Trustee litigation: The Madoff Securities trustee (the 'Trustee') has brought lawsuits in the US against various HSBC companies and others seeking recovery of alleged transfers from Madoff Securities to the HSBC companies in the amount of $543m (plus interest), and these lawsuits remain pending in the US Bankruptcy Court for the Southern District of New York.

The Trustee has filed a claim against various HSBC companies in the High Court of England and Wales seeking recovery of alleged transfers from Madoff Securities to the HSBC companies. The claim has not yet been served and the amount claimed has not been specified.

Fairfield Funds litigation: Fairfield Sentry Limited, Fairfield Sigma Limited and Fairfield Lambda Limited (together, the 'Fairfield Funds') (in liquidation) have brought lawsuits in the US against various HSBC companies and others seeking recovery of alleged transfers from the Fairfield Funds to the HSBC companies (that acted as nominees for clients) in the amount of $382m (plus interest). Fairfield Funds' claims against most of the HSBC companies have been dismissed, but remain pending on appeal before the US Court of Appeals for the Second Circuit. Fairfield Funds' claims against HSBC Private Bank (Suisse) SA ('PBRS') and HSBC Securities Services Luxembourg ('HSSL') have not been dismissed and are ongoing before the US Bankruptcy Court for the Southern District of New York. PBRS and HSSL have appealed the decision not to dismiss them and these appeals are pending before the US Court of Appeals for the Second Circuit.
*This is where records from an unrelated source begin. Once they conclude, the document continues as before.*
Computed values

## Ca₃Mn₂O₇ (space group Cmcm)
B3LYP results
calculated band gap Eg: 2.07 eV
experiment: Ca3Mn2O7 (Cmc21): band gap 1.29 eV (polycrystal, 295 K, diffuse reflectance)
crystal & space group & functional & remark & result \\
\hline
NpH3CPO5 & P-1 & r2SCAN+rVV10 & has imaginary modes & most imaginary phonon frequency -28 cm-1; highest phonon frequency 3144 cm-1 \\
BaCuF6 & R-3m, no. 166 & r²SCAN & has imaginary modes & most imaginary phonon frequency -175 cm-1 \\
Calculated properties

formula & system & functional & remark & result \\
\hline
a 5-atom Co cluster on Si(111), with one CH3 on each top Si atom & lowest form found, unreacted with the surface & rev-vdW-DF2 & the same calculation in r2SCAN+rVV10 missed its lab check; an atom lies within the surface; may include a change of the surface itself; includes the cost of raising sunken adatoms to the surface; rests on an intact structure that is metastable against reacting with the surface & binding energy per atom against isolated adatoms (positive if bound) -0.46 eV; energy to detach one atom as an isolated adatom -2.13 eV \\
2-atom W cluster on bare NiSi(010), in the setting Pnma, whose b is the shortest axis & putative global minimum, including any reaction with the surface & r2SCAN+rVV10 & this method missed its lab check; may include a change of the surface itself; it reacts with the surface, and a lower structure may well be missing; the thin slab distorts; the surface is metastable, as it has a lower form & binding energy per atom against isolated adatoms (positive if bound) 0.26 eV; energy per atom relative to the bulk metal 1.26 eV; binding energy per atom against free atoms (positive if bound) 7.09 eV \\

Si2GeO6 (C2), -0.75% uniaxial strain along [100]; PBE (remark: doubtful); minimum distance from Ge to its nearest neighbors: 1.751 Å; first-shell Ge bond distance (max.): 1.754 Å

DFT results

Nb3CrMn8 in Cm
functional: r2SCAN
EFG V<sub>zz</sub> (Cr): -0.78 ×10²¹ V/m²
Cr quadrupolar asymmetry parameter η<sub>Q</sub>: 0.45
magnitude of the Cr quadrupole coupling constant: 2.83 MHz
maximum chromium nuclear quadrupole resonance (NQR) frequency: 1.46 MHz

AuYEuTe<sub>3</sub> in Cmcm, #63
functional: r²SCAN+rVV10
mean net atomic charge of Eu from Bader analysis: 1.42 e
mean net atomic charge of Y from Bader analysis: 1.85 e
mean net atomic charge of Au from Bader analysis: -0.48 e
mean net atomic charge of Te from Bader analysis: -0.93 e

SnPt<sub>5</sub>Mn<sub>2</sub> in Pbam, #55
functional: r2SCAN
N(E<sub>F</sub>) with SOC: 0.18 per eV per atom

In<sub>2</sub>Ir<sub>4</sub>CaGe<sub>4</sub> in I-42m, #121
functional: r²SCAN shifted to the HSE06 gap
ordinary index n<sub>o</sub> at 589 nm (E ⊥ c): 4.61
n<sub>c</sub>(589 nm): 4.37

BiAg<sub>2</sub>Cl<sub>6</sub> in P4<sub>2</sub>/mnm, #136
functional: r²SCAN+rVV10
magnetic moment per atom: 0.11 Bohr magnetons per atom

Ga<sub>2</sub>FeSe<sub>2</sub>S<sub>2</sub> in C2, #5
functional: r2SCAN
occupied Se 4p band center relative to the valence band maximum: -3.12 eV
electron occupation of the 3p subshell per sulfur atom: 4.7
occupied S 3p band center relative to the valence band maximum: -3.58 eV

KInMo2O8 in Pnma
functional: r²SCAN shifted to the HSE06 gap
direct absorption onset at α = 1 μm⁻¹: 5.37 eV
calculated absorption edge offset above E<sub>g</sub>: 0.07 eV
direct absorption onset at α = 10 μm⁻¹: 5.59 eV
direct contribution to the absorption coefficient at 589 nm: 0.00 per μm
maximum theoretical PV efficiency for a 0.5-micrometer-thick absorber (direct absorption only): 0.0 %

LaCrO3 in Imma
functional: r²SCAN+U
pressure coefficient of the band gap dE_g/dP: 3.4 meV/GPa
calculated V(dE_g/dV): -0.65 eV
calculated volume deformation potential of the minimum direct band gap: -1.08 eV
logarithmic derivative of the magnetic moment with respect to volume: 0.24
inverse volume compressibility: 190 GPa
measured: LaCrO3 (Pnma): bulk modulus 188 GPa (high-pressure neutron powder diffraction at room temperature)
First-principles data

Q: What does DFT-PBE give for a (001)-oriented slab of LiAg2 (thickness ≈ 14 Å, indexed as {0001} in the underlying hexagonal cell)?
A: The density of states within about 0.2 eV of the Fermi level is 0.299 states/eV per atom.

Q: What does WC give for an ultrathin sheet of 1T'-molybdenum ditelluride (1 layer thick)?
A: The density of states within about 0.2 eV of the Fermi level is 0.260 states/eV per atom.

Q: What does RPBE+SOC give for the (010) facet of orthorhombic V3Ga (vanadium-gallium) in Cmmm (thickness t = 4.2 Å)?
A: The density of states within about 0.2 eV of the Fermi level is 1.108 states/eV per atom.

Task: estimate the DFT (LDA) result for trigonal In2AlPSb2 in P3m1.
Answer: density of states within about 0.2 eV of the Fermi level 0.066 states/eV per atom

Task: estimate the DFT-PBE result for monoclinic InSn(010) surface in C2/m (thickness t = 6.8 Å).
Answer: density of states within about 0.2 eV of the Fermi level 0.481 states/eV per atom

Task: estimate the DFT-PBE result for tetragonal VNbO4(100) surface in I-4m2 (thickness t = 5.8 Å) (remark: doubtful).
Answer: density of states within about 0.2 eV of the Fermi level 0.236 states/eV per atom and spin polarisation near the Fermi level 56.54 %

Task: estimate the DFT (LDA) result for monoclinic HfTaSe2Te2 in Pm.
Answer: density of states within about 0.2 eV of the Fermi level 0.457 states/eV per atom

Q: What does DFT-PBE give for tetragonal HfSiTe (hafnium silicon telluride) in P4/nmm?
A: The density of states within about 0.2 eV of the Fermi level is 0.242 states/eV per atom.

Task: estimate the DFT-r2SCAN result for a (10-10)-oriented slab of Sc2VN3 (≈8-Å-thick layer, film plane {211} in the underlying cubic frame).
Answer: density of states within about 0.2 eV of the Fermi level 0.412 states/eV per atom

Task: estimate the DFT (LDA) result for the (001) surface of Ta2TiC3 in I4/mmm (13.2 Å film).
Answer: density of states within about 0.2 eV of the Fermi level 0.328 states/eV per atom

Q: What does DFT-PBEsol give for the (010) surface of MoGeSi in Cmmm (4.0 Å film)?
A: The density of states within about 0.2 eV of the Fermi level is 1.279 states/eV per atom.

Q: What does DFT-PBEsol give for monoclinic VW3Ge2Si6(100) surface in C2/m (thickness t = 7.9 Å)?
A: The density of states within about 0.2 eV of the Fermi level is 0.635 states/eV per atom.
Calculated properties

The (101) surface plane of tetragonal AlCuGa [P4/nmm] (9.9 Å film) was studied in DFT (r2SCAN), where its electron work function equals 4.23 eV.

Within r2SCAN+SOC, the (10-10) surface of AgF [P63/mmc] (13.2 Å film) (remark: doubtful) is found to have an electron work function of 5.32 eV.

The (110) surface plane of tetragonal AuCu2Rh [P4/mmm] (7.8 Å film) was studied in DFT (PBEsol), where its electron work function equals 5.09 eV.

The (100) surface plane of tetragonal HfSiTa [P4/nmm] (7.6 Å film) was studied in HISS, where its electron work function equals 4.31 eV.

The (110) surface of MoRu2Si [P4/mmm] (4.0 Å film) was studied in hybrid DFT (HSE06), where its electron work function equals 4.71 eV.

Within vdW-DF2, the (100) surface plane of monoclinic CuGaPt4 [C2/m] (5.5 Å film) is found to have an electron work function of 5.58 eV.

The (11-20) surface plane of trigonal Au2Ga2SnSr [P-3m1] (9.0 Å film) was studied in DFT (PBEsol), where its electron work function equals 3.84 eV.

The (10-10) surface plane of hexagonal Al2Ti [P6_3/mmc] (8.8 Å film) was studied in DFT (r2SCAN), where its electron work function equals 4.09 eV.

Within DFT (r2SCAN), the (311) surface plane of L12 Pd3Ti (5.8 Å film) is found to have an electron work function of 4.37 eV.

Within DFT (PBEsol), the (110) surface of Mg5ZnGa4 [P4/mmm] (7.0 Å film) (remark: doubtful: the cells may differ in a second way, such as a distortion that only some of them made, so their differences needn't come from the stated change) is found to have an electron work function of 4.01 eV.

The (110) surface plane of tetragonal HfPd2Ti3 [P4mm] (8.8 Å film) was studied in DFT (r2SCAN), where its electron work function equals 3.97 eV.

Within DFT (r2SCAN), the (010) surface of Ti4TaMn [C2/m] (4.4 Å film) is found to have an electron work function of 4.20 eV.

{"compound": "Sn₂TaBa₃O₉", "space_group": "P2/m", "system": "neutral vacant O site (VO) (site 4 of 4), 30 atoms/cell", "method": "DFT-LDA", "density of electronic states g(E) within roughly 0.4 eV on either side of the Fermi level [states/eV per atom]": 0.008}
Computed values

[GGA-PBEsol] Cd2SeTe (R3m): lowest q = 0 optical phonon frequency ν_opt (minus sign if imaginary) = 29.29 cm^-1
[r²SCAN] theta-TaN (P-6m2), uniaxial strain ∥ [0001]: +3.6%: lowest q = 0 optical phonon frequency ν_opt (minus sign if imaginary) = 482.5 cm^-1
[PET-OMat-S (machine-learned potential)] Zr2Mo5CrN8 (P2/m): lowest q = 0 optical phonon frequency ν_opt (minus sign if imaginary) = -164.5 cm^-1
[PET-OMat-S (machine-learned potential)] SnPb2CGe2 (I-4m2): lowest q = 0 optical phonon frequency ν_opt (minus sign if imaginary) = 40.38 cm^-1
We ran DFT (r2SCAN) on Sc4N3S [R-3m] and found that its resistivity at 300 K of a square wire 8 nm wide in r2SCAN is 30.8 μΩ cm and its product of density and phonon-limited resistivity at 300 K is 79.3 μΩ cm g/cm³. We ran DFT (r2SCAN) on Sn₂La [Cmmm] and found that its resistivity at 300 K of a square wire 8 nm wide in r2SCAN is 45.3 μΩ cm. We ran DFT (r2SCAN) on La₂PSe [R3̄m] and found that its resistivity at 300 K of a square wire 8 nm wide in r2SCAN is 44.5 μΩ cm. We ran DFT (r2SCAN) on Pt4Be3 [I4/mmm] and found that its resistivity at 300 K of a square wire 8 nm wide in r2SCAN is 17.2 μΩ cm. When GaCaN [P4/nmm] is calculated with DFT (r2SCAN), the resistivity at 300 K of a square wire 8 nm wide in r2SCAN is 21.4 μΩ cm. When GaCu₂Ca₂ [Immm] is calculated with DFT (r2SCAN), the resistivity at 300 K of a square wire 8 nm wide in r2SCAN is 17.0 μΩ cm. When Cd₃PdCa₄ [Im3̄m] is calculated with DFT (r2SCAN), the resistivity at 300 K of a square wire 8 nm wide in r2SCAN is 22.8 μΩ cm. When ScSbTe [P4/nmm] is calculated with DFT (r2SCAN), the resistivity at 300 K of a square wire 8 nm wide in r2SCAN is 48.9 μΩ cm. We ran DFT (r2SCAN) on IrThSi₂ [Cmcm] and found that its resistivity at 300 K of a square wire 8 nm wide in r2SCAN is 30.8 μΩ cm. We ran DFT (r2SCAN) on Au₄Mg₂BaSi₂ [P4/mmm] and found that its resistivity at 300 K of a square wire 8 nm wide in r2SCAN is 30.9 μΩ cm. When CrB-type vanadium monoboride is calculated with DFT (r2SCAN), the resistivity at 300 K of a square wire 8 nm wide in r2SCAN is 22.4 μΩ cm. When SnCd₂K₂P [P4mm] is calculated with DFT (r2SCAN), the resistivity at 300 K of a square wire 8 nm wide in r2SCAN is 27.5 μΩ cm. When Be₂ScH [P6̄m2] is calculated with DFT (r2SCAN), the resistivity at 300 K of a square wire 8 nm wide in r2SCAN is 13.7 μΩ cm. We ran DFT (r2SCAN) on ReThB₄ [Cmmm] and found that its resistivity at 300 K of a square wire 8 nm wide in r2SCAN is 32.6 μΩ cm. When D022-Ga₃Ti is calculated with DFT (r2SCAN), the resistivity at 300 K of a square wire 8 nm wide in r2SCAN is 28.3 μΩ cm. When L12 scandium trialuminide is calculated with DFT (r2SCAN), the resistivity at 300 K of a square wire 8 nm wide in r2SCAN is 26.3 μΩ cm.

DFT results

1. ordered Ga$_{0.5}$Al$_{0.5}$As (space group #8), Al$_{Ga}^{0}$ (site 1 of 2), 32-atom simulation cell: HSE06@PBE calculated maximum bandgap in the neighbourhood of the Fermi energy 1.727 eV, calculated E$_{LUMO}$ − E$_{HOMO}$ 1.727 eV
2. ordered In$_{0.75}$Al$_{0.25}$As (space group #8): HSE06@PBE calculated band-gap energy 1.01 eV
{"formula": "MgTa2O6", "sg": "P42/mnm", "lab value": "refractive index 2.07 (in the basal plane, direct focusing in a polarizing microscope)", "xc": "an independent-particle absorption spectrum (r²SCAN, shifted to HSE06's gap)", "calculated energy of the absorption threshold above the fundamental gap [eV]": 0.58, "birefringence at 589 nm": 0.091, "refractive index at a wavelength of 589 nm": 2.15}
Simulation summary

## Ti5WRu4 (P4/mmm), neutral Ti-on-W antisite, 40-atom cell
PBEsol results
mean density of states in a window of roughly ±0.4 eV centred on E_F: 0.515 states/eV per atom

## AlNi2 (Pnma, no. 62)
vdW-DF2 results
mean density of states in a window of roughly ±0.4 eV centred on E_F: 0.596 states/eV per atom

Herald Fund SPC ('Herald') litigation: HSSL and HSBC Bank plc are defending an action brought by Herald (in liquidation) before the Luxembourg District Court seeking restitution of securities and cash in the amount of $2.5bn (plus interest), or damages in the amount of $5.6bn (plus interest). In 2013, the Luxembourg District Court dismissed Herald's securities restitution claim and stayed the cash restitution and damages claims. In December 2024, the Luxembourg Court of Appeal reversed the Luxembourg District Court's dismissal and determined that Herald's claims for restitution of securities and cash were founded in principle. HSSL has appealed this decision. Herald's claim against HSBC Bank plc is pending.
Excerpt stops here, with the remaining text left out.